At the American Civil Liberties Union, we’ve warned that facial recognition technology is not going to stop producing false matches, no matter the standards lawmakers may set or the updates companies make to their algorithms. There are simply too many variables — from the photo database, to the settings, to the picture quality — which can allow things to go wrong.

Police from Los Angeles County, to Detroit, to the U.S. Department of Homeland Security have tried to resolve this issue by requiring officers to independently confirm the results to establish probable cause. This is the same approach taken by AB 1814.

But there’s a problem: in most of the known cases of face recognition wrongful arrests — including in Woodruff’s case — police did try to confirm the match, but then arrested the wrong person anyway.

Too often, when police take additional investigative steps, those steps exacerbate and compound the unreliability of facial recognition technology. Rather than being an asset to police investigations, facial recognition poisons them.

This technology generates a list of faces that are similar to the suspect’s image, but frequently will not actually be a match. When police try to confirm the match (often through a photo lineup), it presents the witness with an image of a doppelgänger. It should come as no surprise that if you present a photo nearly identical to the suspect, the witness is likely to choose that image.

This is exactly what happened with Woodruff and others, including Harvey Eugene Murphy Jr., who recently filed a lawsuit alleging that he was wrongfully arrested by Houston police last year based on a photo lineup tainted by an incorrect face recognition result.

Instead of preventing false matches, half measures like AB 1814 codify the very process that produced them. The last thing we need is for the legislature to tell the police that if they follow the steps in this bill, the technology is now safe to use.

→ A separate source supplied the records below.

Simulation summary

Compound & Space group & Case & observed & Theory & Remark & Result \\
\hline
bismuth triselenide & Immm, orthorhombic & - & Bi2Se3 (tetradymite, R-3m): band gap = 0.27 eV (298 K) & r2SCAN+rVV10 & - & theoretical band gap 0.54 eV \\
NiFe2SnS6 & P-3m1 & - & - & DFT (r2SCAN) & - & net moment 0.00 μB per atom \\
YPtCd$_2$ & Cmcm, orthorhombic & - & - & DFT (r2SCAN) & - & density 9.75 g/cm³; energy above competing phases 24 meV/atom; cohesive energy 3.69 eV/atom; states at Fermi level 0.46 per eV per atom \\
Bi$_4$TeSe$_5$ & Pm, monoclinic & - & - & optB86b-vdW & - & energy of formation -0.36 eV per atom \\
YRe$_2$B$_2$ & Fddd, orthorhombic & - & - & DFT (r2SCAN) & - & net moment 0.00 μB per atom \\
Cs2Ca3Ge8 & C2/m & - & - & DFT (r2SCAN) & - & net moment 0.00 μB per atom \\
BaLaNiO4 & I4mm & - & - & r2SCAN+U & the magnetic order is undecided & net moment 0.14 μB per atom \\
In$_3$GaS$_4$ & Cm, monoclinic & - & - & DFT (r2SCAN) & - & energy of formation -0.71 eV per atom \\
BiMg$_2$GaS$_5$ & P3m1, trigonal & - & - & DFT (r2SCAN) & - & electronic permittivity by r2SCAN 6.41 \\
Rb3CdF5 & P4/mmm & - & - & DFT (r2SCAN) & - & net moment 0.00 μB per atom \\
CuGeSiO$_5$ & Imm2, orthorhombic & - & - & r2SCAN+rVV10 & - & energy of formation -1.95 eV per atom \\
SrMoCl$_4$ & P4/mmm, tetragonal & - & - & rev-vdW-DF2 & - & energy of formation -1.78 eV per atom \\
Li$_3$Sc$_3$Ni$_2$Ge$_3$ & P3m1, trigonal & - & - & DFT (PBE) & - & volume 15.0 Å³ per atom \\
Ti$_2$Sn & I4/mmm, tetragonal & - & - & DFT (PBE) & - & largest atomic moment 0.46 μB; magnetisation 0.00 T; size of the spin polarisation at Fermi level 0.0 %; lead of parallel spins over the best other order -6 meV per magnetic atom \\
cubic spinel zinc aluminum sulfide & - & gap: HSE06 & - & the Bethe-Salpeter equation (on r2SCAN's bands) & - & binding energy of the lowest singlet exciton by the Bethe-Salpeter equation 0.152 eV \\
La$_2$SbAs & R$\bar{3}$m, rhombohedral & - & - & r2SCAN+rVV10 & - & energy of formation -1.66 eV per atom \\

There is no safe way for police to use facial recognition. It must be strictly curtailed — and the best way to do this is through strong bans. More than 20 jurisdictions across the country, from San Francisco to Pittsburgh and Boston, have done just that.

If AB 1814 becomes the legislature’s answer to the false-match problem, more wrongful arrests are all but guaranteed.

Nate Freed Wessler is the deputy director of the ACLU National’s Speech, Privacy and Technology Project.